News / Middle East

Clinton Condemns Attacks on Journalists in Egypt

French photojournalist Alfred Yaghobzadeh being treated by anti-government protesters in central Tahrir Square, Cairo, February 2, 2011
French photojournalist Alfred Yaghobzadeh being treated by anti-government protesters in central Tahrir Square, Cairo, February 2, 2011

The Obama administration, led by Secretary of State Hillary Clinton, is condemning “in the strongest terms” the crackdown on journalists trying to cover the political upheaval in Egypt. The United States has lodged protests with Egyptian officials in Cairo and Washington.
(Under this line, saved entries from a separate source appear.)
With transition-state theory on optB88-vdW//r2SCAN+rVV10, we obtain for the reaction [C6H6N]* + MoOF4 → F* + [C6H6N]MoOF3 at a full inhibitor layer of aniline (bound by aniline + OH* → C6H6N* + H2O; 4.5 per nm²) on amorphous Al₂O₃ with 7.2 OH/nm² (1.11 nm² cell, gas at 10 Pa) (remark: not checked against measurements; from a constrained structure, not a true saddle; in the adsorbed product the ligand only bridges to the surface; one patch of a glass that a learned potential made; the slab has a lower form; the top may be a constrained point on the way into the layer; with estimated vibrations) a log10 of the reverse rate constant in s⁻¹ (400 °C) of 6.9.

Calculations on an (110)-oriented 180° domain boundary in polar orthorhombic Hf₀.₇₅Zr₀.₂₅O₂, space group Pca2_1 (with the tetragonal pattern kept and the polar layers shifted by half a cell, cations ordered with one Zr in each 12-atom cell) with r2SCAN+rVV10 yield a mean bond length of Hf (inside a domain) of 2.144 Å, a mean bond length of Zr (inside a domain) of 2.159 Å, a mean bond length of Zr (at the wall) of 2.197 Å, a mean bond length of Hf (at the wall) of 2.158 Å, a mean bond length of Hf (at the moving wall's transition state) of 2.161 Å and a mean bond length of Zr (at the moving wall's transition state) of 2.182 Å.

With LAK on r2SCAN geometries, we obtain for an O atom (bonded to 2 In and 1 Ga; 2.72 Å from the defect) at interstitial H (charge -1; as H on metal; nearest metals In at 1.8 Å, Ga at 2.1 Å, Ga at 3.1 Å, Ga at 3.4 Å and Ga at 3.7 Å) in amorphous In-Ga oxide (In:Ga = 1:2) (remark: such values missed their lab check; a learned potential made the glass; usually not the lowest form at this charge) a quadrupole coupling C_Q of ¹⁷O of 6.42 MHz.

With r2SCAN on r2SCAN+rVV10 geometries, we obtain for a surface Si atom (bonded to 3 Si, and to O of the adsorbate; level with the adsorbate-free surface's top heavy atom) beside reacted acetone (turned into C3H7O (with H from the slab, on Si)) on H/Si(100)-(2×1) (1 ML, one H per dimer atom) (coverage 0.85 per nm²) (remark: other products may be lower) a Bader charge of Si (ground state) of 0.88 e and a Bader charge of Si (with the core hole, counting its charge) of -0.22 e.

Calculations on intact adsorbed thiophene on bare CoSi2(111), ending in a Si-Co-Si trilayer (coverage 0.91 per nm²) with r2SCAN on r2SCAN+rVV10 geometries yield a work function with the adsorbate of 4.34 eV.

Calculations on the Al_Si substitutional defect at the (103) symmetric [010]-tilt grain boundary in C11b WSi₂ (one solute atom per 1.00 nm²) with PBEsol (remark: not checked against measurements) yield a Rice-Wang change in the work of separation per solute atom (negative if embrittling) (solute at its most stable site on either fracture surface) of 0.35 eV.

Calculations on a Zn atom (bonded to 4 O; 3.19 Å from the defect) at an O vacancy holding one H (charge +1; as H on metal; the missing O was bonded to 1 In, 1 Ga and 1 Zn; nearest metals Zn at 1.9 Å, In at 2.1 Å, Ga at 2.7 Å, Zn at 3.4 Å and Zn at 3.4 Å) in low-density a-InGaZnO₄ model with ρ = 5.53 g·cm⁻³ with HSE06 on r2SCAN geometries (remark: such values missed their lab check; a learned potential made the glass; includes a lasting rearrangement of the glass; the sign means little, as η is near 1) yield a quadrupole coupling C_Q of ⁶⁷Zn of -28.9 MHz.

With RPBE//rev-vdW-DF2, we obtain for CH₃CH₂CH₂CH/Mo(110) (remark: the same calculation in rev-vdW-DF2 missed its lab check) a formation energy (against CH4(g) and H2(g)) of 3.20 eV.

Calculations on a single-layer MoS₂ sheet with 0.7 sulfur atoms removed per square nanometer and 2 O put in place of each (1.40 nm² cell) with HSE06//r2SCAN+rVV10 yield a shift of the vacuum level from the unmodified surface (against the potential deep in the slab) of 0.38 eV.

With HSE06, we obtain for interstitial O next to interstitial O in β-Si3N4 (space group P63/m) (charge -1, spin 1/2, about C1 symmetry, nucleus: Si with 4 N at 1.72 to 1.75 Å, 2.65 Å from the atom with the most spin) (remark: the isotropic part lacks core polarization) a principal ²⁹Si hyperfine value (smallest in size) of -49.3 MHz, a principal ²⁹Si hyperfine value (middle in size) of -50.0 MHz and a principal ²⁹Si hyperfine value (largest in size) of -64.0 MHz.

With HSE06 on r2SCAN+rVV10 geometries, we obtain for HfO₂ (polar orthorhombic, No. 29) doped with Y and Ta on 6.25% and 6.25% of the cation sites respectively (stress-free, one quasi-random Hf28Y2Ta2O64 cell, uniform polarization reversal through the tetragonal structure) a calculated band gap (at the transition state) of 5.5 eV.

With r²SCAN, we obtain for N interstitial at the coincidence-site-lattice interface between NiAl(110) and Si-terminated 3C-SiC(111) (one solute atom per 1.16 nm², matched at 10:14 surface cells, rotated by 10.9°, SiC strained by 1.4% and -0.6%) (remark: this method missed its lab check; an idealized interface, with no sites tried inside the SiC) a Rice-Wang change in the work of separation per solute atom (negative if embrittling) (solute on the NiAl fracture surface) of 1.17 eV and a change in the work of separation per area (solute on the NiAl fracture surface) of 0.16 J/m².

Calculations on polar orthorhombic (Pca21) ZrO₂ with Ta on 3.12% of the cation sites and N on 1.56% of the anion sites (stress-free, one quasi-random Zr31TaO63N cell, single domain, axis 1 the long one and 3 along the polarization as counted from fluorite) with PBEsol (remark: not checked against measurements) yield an elastic constant C11 of 366 GPa, an elastic constant C22 of 378 GPa, an elastic constant C33 of 369 GPa, an elastic constant C23 of 127 GPa, an elastic constant C13 of 112 GPa and an elastic constant C12 of 144 GPa.

Calculations on gaseous Ir(acac)3 (name: tris(acetylacetonato)iridium) with binary-encounter-Bethe (BEB) theory on Hartree-Fock orbitals with an ωB97M-V threshold (remark: not checked against measurements; Hartree-Fock's electronic state may differ from DFT's) yield an electron-impact ionization rate coefficient (Maxwellian electrons, kT = 2 eV) of 2.1e-15 m³/s, an electron-impact ionization rate coefficient (Maxwellian electrons, kT = 3 eV) of 1.2e-14 m³/s, an electron-impact ionization rate coefficient (Maxwellian electrons, kT = 5 eV) of 6.3e-14 m³/s and an electron-impact ionization rate coefficient (Maxwellian electrons, kT = 10 eV) of 3.2e-13 m³/s.

With ωB97M-V//r2SCAN+rVV10 with a CCSD(T) cluster correction, we obtain for the etch step (*Ge)2GeCl2 + Cl2(g) → (*Ge)GeCl3 + *GeCl (Cl2 breaking the Ge-Ge back bond; once the site has reacted with 1 Cl2) on Si₀.₅Ge₀.₅(100) 2×1 with a single Cl bonded to each dimer atom (at a site where one Ge atom starts bonded to Cl at 2.14, Cl at 2.25, Ge at 2.43, Ge at 2.53 Å, 1.22 nm² cell) (remark: r2SCAN+rVV10 missed its lab check on barriers; a lower path may exist; includes the strain of a crowded layer; one random arrangement of the alloy) an activation barrier (from the adsorbed state) of 0.48 eV, a transition-state energy (relative to the separated reactants) of 0.30 eV, a reverse barrier of 2.59 eV and an overall barrier (largest rise from any state to a later one) of 0.48 eV.

With ωB97M-V//r2SCAN+rVV10, we obtain for the reaction O-H* + Hf(NEt2)4 → O-Hf(NEt2)3* + HNEt2 (first ligand exchange) on hydroxylated α-cristobalite SiO₂(101) with 4.9 single silanols per nm² (1.63 nm² cell) (remark: not checked against measurements) an adsorption energy before reaction (negative if bound) of -1.24 eV, a reaction energy (from the separated reactants to the separated products, at the best site found) of -2.21 eV and a reaction energy (from the separated reactants to the adsorbed products, before desorption) of -2.47 eV.

With harmonic transition-state theory on optB88-vdW//rev-vdW-DF2, we obtain for the reaction Ni(CH3CH(CH2)CH3)(tmeda)Cl* → Ni(CH3C(CH2)CH3)(tmeda)Cl* + H* on Al/Ni-terminated NiAl(110) (tmeda: tetramethylethylenediamine) (remark: the same calculation in rev-vdW-DF2 missed its lab check on barriers) a log10 of the forward rate constant in s⁻¹ (200 °C) of 1.2, a log10 of the forward rate constant in s⁻¹ (300 °C) of 3.3, a log10 of the forward rate constant in s⁻¹ (400 °C) of 4.9 and a log10 of the backward rate constant in s⁻¹ (300 °C, per site at unit coverages) of 3.6.

With scalar-relativistic LDA, we obtain for an isolated pair of neutral As and Nb atoms (lowest electronic state found, relative to the separate atoms) (remark: not checked against measurements) an interaction energy (0.3 Å apart) of 8549.8 eV, an interaction energy (0.35 Å apart) of 5750.4 eV, an interaction energy (0.4 Å apart) of 3975.5 eV, an interaction energy (0.45 Å apart) of 2860.2 eV, an interaction energy (0.5 Å apart) of 2112.2 eV and an interaction energy (0.6 Å apart) of 1115.6 eV.

With harmonic transition-state theory on rev-vdW-DF2, we obtain for the reaction CH2NH* → CHNH* + H* on Si-terminated tetragonal MoSi2(112) (remark: this method missed its lab check on barriers) a log10 of the forward rate constant in s⁻¹ (200 °C) of 2.3, a log10 of the forward rate constant in s⁻¹ (300 °C) of 4.1, a log10 of the forward rate constant in s⁻¹ (400 °C) of 5.5, a log10 of the backward rate constant in s⁻¹ (300 °C, per site at unit coverages) of 5.9 and a log10 of the reaction probability per collision from the gas (300 °C) of 0.0.

Calculations on the gas-phase dissociative electron attachment e⁻ + Mg(vinyl)Cl → Mg(vinyl)⁻ + Cl with ωB97M-V//ωB97X-D3(BJ) (remark: not checked against measurements) yield a thermochemical threshold energy at 0 K of 3.95 eV.

With r2SCAN+rVV10, we obtain for V,N-codoped t-HfO₂ (P42/nmc) with 6.25% V on the cation sublattice and 3.12% N on the anion sublattice (stress-free, one quasi-random Hf30V2O62N2 cell) a mean Bader charge of V of 2.22 e, a mean Bader charge of Hf of 2.73 e, a mean Bader charge of O of -1.35 e and a mean Bader charge of N of -1.35 e.

With optB88-vdW//r2SCAN+rVV10, we obtain for the reaction O-H* + SiMe3(NMe2) → O-SiMe3* + HNMe2 (SiMe3(NMe2) = (dimethylamino)trimethylsilane) on a-Si₂N₂O (NH₂: 1.7 nm⁻², OH: 3.4 nm⁻², NH: 3.4 nm⁻²) (1.18 nm² cell) (remark: r2SCAN+rVV10 missed its lab check on barriers; its edge-sharing tetrahedra may be unusually reactive; one patch of a glass that a learned potential made; the slab has a lower form) an activation barrier (from the adsorbed state) of 0.47 eV and a transition-state energy (relative to the separated reactants) of -0.47 eV.

With ωB97M-V//ωB97X-D3(BJ), we obtain for the dissociative attachment of a free electron to MoSF₄ (gas phase, products MoSF₃⁻ and F) (remark: not checked against measurements) a thermochemical threshold energy at 0 K of 1.59 eV.

Calculations on the reaction HBr* → Br* + H* on Si-terminated C54-TiSi2(111) precovered with 18.4 Si per nm² (1.36 nm² cell) with harmonic transition-state theory on r2SCAN+rVV10//rev-vdW-DF2 (remark: the same calculation in rev-vdW-DF2 missed its lab check on clean surfaces' barriers; the surface itself rearranges; the layer rearranges into a lower form than its reference; the layer is metastable; a lower path, on which other bonds change too, may exist) yield a log10 of the reaction probability per collision from the gas (300 °C) of 0.0.

With B2GP-PLYP-D3(BJ)//ωB97X-D3(BJ), we obtain for the gas-phase dissociative ionization e⁻ + Mo(NtBu)2F2 → Mo(NtBu)F2 + NtBu⁺ (rearranged) + 2 e⁻ (remark: not checked against measurements; the double hybrid and the other functionals disagree) a thermochemical threshold energy at 0 K of 11.19 eV.

With RPBE on rescaled r2SCAN geometries, we obtain for a free-standing 0.43 nm thick (100) film of Mo2N (space group I41/amd) (2 atomic layers) a density of states at the Fermi level of 1.03 states/(eV atom).

With optB88-vdW on rev-vdW-DF2 geometries, we obtain for an ordered monolayer of the sulfonic acid C4H10O3S (R-SO3H → RSO3* + ½ H2, R = butyl) on adsorbate-free Co(0001) surface (remark: not checked against measurements; a small difference, which magnifies errors) a reaction energy per added molecule (on going from 3.17 to 3.81 per nm², negative if favourable) of -1.6 eV and a reaction energy per added molecule (on going from 3.81 to 4.76 per nm², negative if favourable) of -2.3 eV.

With r2SCAN+rVV10, we obtain for lead-doped ZrO₂ in the polar Pca2_1 phase, Pb on 9.38% of cation sites with compensating V_O on 4.69% of O sites (stress-free, one quasi-random Zr29Pb3O61 cell) (remark: not checked against measurements) a Hill bulk modulus of 160 GPa and a Hill shear modulus of 85 GPa.

With ωB97M-V//ωB97X-D3(BJ), we obtain for the gas-phase dissociative electron attachment e⁻ + Ru(OAc) → Ru + OAc⁻ (remark: not checked against measurements; an atom's spin-orbit lowering may be too small) a thermochemical threshold energy at 0 K of 0.69 eV.

With r2SCAN+rVV10, we obtain for one Rh atom on free-standing graphene with a 21.8° tilt boundary of pentagons and heptagons (where it lands) (remark: this method missed its lab check) a distance from the sheet's mid-plane of 1.81 Å.

With r2SCAN+rVV10, we obtain for an N atom (in C2H6N; bonded to 2 C, and to 2 Ru of the surface; one of 2 alike) of the adsorbed product of the step Ti(NMe2)3* → Ti(NMe2)2* + NMe2* (earlier: Ti(NMe2)4 dissociates at its bond to NMe2) on bare Ru(0001) (coverage 0.99 per nm²) (remark: the product may have lower forms) a bond length N-C of 1.46 Å, a shortest bond length N-Ru (to the surface) of 2.12 Å, a longest bond length N-Ru (to the surface) of 2.15 Å and a height above the adsorbate-free surface's top heavy atom of 1.8 Å.

With r2SCAN-D4//ωB97X-D3(BJ), we obtain for the gas-phase dissociative electron attachment e⁻ + AlMe(OiPr) → AlMe + OiPr⁻ (remark: not checked against measurements) a thermochemical threshold energy at 0 K of 1.89 eV.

Officials here are monitoring the attacks on journalists with deep concern, fearing among other things that they might be a prelude to a broader crackdown on dissent as Egypt braces for expected large-scale protests on Friday.

The State Department says the physical attacks and intimidation of Egyptian, American and other foreign journalists is a concerted campaign that is apparently being directed by Egypt’s Interior Ministry.

Secretary of State Hillary Clinton, at a press event with Croatian Foreign Minister Gordan Jandrokovic, said the United States condemns the attacks in the strongest terms.

"This is a violation of international norms that guarantee freedom of the press, and it is unacceptable under any circumstances," she said. "We also condemn in the strongest terms attacks on peaceful demonstrators, human rights activists, foreigners and diplomats. Freedom of assembly, freedom of expression, and freedom of the press are pillars of an open and inclusive society. It is especially in times of crisis that governments must demonstrate their adherence to these universal values."

Clinton said the Egyptian government including the army, has a "clear responsibility" to protect those threatened, and to hold accountable those responsible for the attacks.

She also said the free elections promised Thursday by the new Egyptian Vice President Omar Suleiman are essential, and said serious negotiations between the government and a credible array of opposition factions on a "peaceful and orderly transition" should begin immediately.

The State Department said concerns about the media crackdown were conveyed to Egyptian Foreign Minister Ahmed Aboul Gheit by U.S. Ambassador Margaret Scobey, and also to the Egyptian embassy in Washington.

Spokesman P.J. Crowley said the attacks are clearly not random, and are apparently an effort to deter news coverage in anticipation of another major opposition rally planned for Friday.

"In our various conversations with Egyptian leaders today, we expressed our great concern about tomorrow, and the possibility of a confrontation and the rising risk of violence," he said. "We are expressing our concerns and offering our advice on what needs to be done."

A senior official here said the State Department has complied a "spread sheet" of attacks on reporters and media outlets and is raising them in detail with Egyptian authorities.

He said U.S. officials are taking reporters’ statements that Egyptian Interior Ministry personnel were involved in the attacks at face value, and asking for an official investigation.